__Document passage__
Ernest McChesney is a Broadway performer. Explore their Broadway credits, shows, and songs below.

Part of our Broadway Credits Database, a resource for musical theater fans.

About

Ernest McChesney (July 22, 1912 – July 25, 1991) was an American tenor whose career encompassed Broadway musicals, opera, concert performances, and radio broadcasts from the late 1920s through the early 1960s. He subsequently spent many years as a voice teacher at the Manhattan School of Music.

McChesney entered the professional stage as a teenager, appearing in the ensemble of the original Broadway production of My Maryland in 1927, followed by The New Moon in 1928. He took on a small supporting role in Princess Charming in 1930, and the following year earned a featured position among the performers in the Ziegfeld Follies of 1931. His professional opera debut came in July 1933 when he sang the role of Danillo in Franz Lehár's The Merry Widow with the Central City Opera.

Throughout the 1930s McChesney balanced stage and concert work with formal academic study. He sang roles with the Pittsburgh Civic Light Opera in 1934 and 1935, and made numerous radio appearances during the decade, including the world premiere of Louis Gruenberg's Green Mansions on CBS radio on October 17, 1937, in which he portrayed Abel. He earned a Bachelor of Music degree from Syracuse University in 1938, having pursued his studies there while continuing to perform in operas, operettas, and concerts across the United States.

The early 1940s brought further professional milestones. In 1940 McChesney served as tenor soloist in Beethoven's Symphony No. 9 with the Minneapolis Symphony under conductor Dimitri Mitropoulos. He made his New York City recital debut at Town Hall in 1941, and in 1942 received a master's degree in vocal performance from the University of Michigan. That same year he returned to Broadway to portray Eisenstein in Rosalinda, an adaptation of Die Fledermaus. He was also a repeat performer with New York City's New Opera Company during this period. In 1943 he sang as tenor soloist in Bach's Mass in B Minor with the Bach Choir of Bethlehem and the Philadelphia Orchestra at the Bethlehem Bach Festival.

In 1946 McChesney appeared as tenor soloist in Beethoven's Ninth Symphony with the Boston Symphony Orchestra. The following year he made his final Broadway appearance, portraying Major Alexius Apieidoff in a revival of The Chocolate Soldier. In 1949 and 1950 he toured the United States with the Charles L. Wagner Opera Company, singing Canio in Pagliacci, and appeared with the Lyric Theatre in Houston in The New Moon before touring in The Chocolate Soldier with Ann Ayers. In 1951 he performed the B Minor Mass with the Oratorio Society of New York.

McChesney made his debut with the New York City Opera on March 25, 1954, singing Herod in Richard Strauss's Salome alongside Phyllis Curtin in the title role. He remained a principal tenor with the company through 1960, taking on roles that included Eisenstein, Malcolm in Macbeth, and William Marshall in Marc Blitzstein's Regina. In 1956 he portrayed Pandarus in the United States premiere of William Walton's Troilus and Cressida at the San Francisco Opera. In 1959 he created the role of the Director in the world premiere of Hugo Weisgall's Six Characters in Search of an Author, and his final role with the New York City Opera was the title part in Stravinsky's Oedipus rex in 1960.

__List of tasks__
1 - Decide whether each statement agrees with the McChesney biography, answering yes or no and quoting the words that settle it.
(a) McChesney's professional opera debut was in The Merry Widow.
(b) His New York City recital debut took place in 1943.
(c) He sang Canio on tour with the Charles L. Wagner Opera Company.
2 - Using the McChesney biography, give a short answer to each of these, marked with the same letters.
(a) At which school did McChesney spend many years as a voice teacher?
(b) Who conducted the Minneapolis Symphony when he was tenor soloist in Beethoven's Symphony No. 9 in 1940?
(c) Which role did he portray in Troilus and Cressida at the San Francisco Opera?

__Input data__
Calculated properties

With PET-OMAD-S (machine-learned potential), we obtain for the (11-20) rhombohedral GeSiCSn surface in #160 (7.4 Å film) an E_surf of 1.19 J/m2.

__Answers to each task__
1 -
(a) Yes: "His professional opera debut came in July 1933 when he sang the role of Danillo in Franz Lehár's The Merry Widow"
(b) No: "He made his New York City recital debut at Town Hall in 1941"
(c) Yes: "he toured the United States with the Charles L. Wagner Opera Company, singing Canio in Pagliacci"

2 -
(a) The Manhattan School of Music
(b) Dimitri Mitropoulos
(c) Pandarus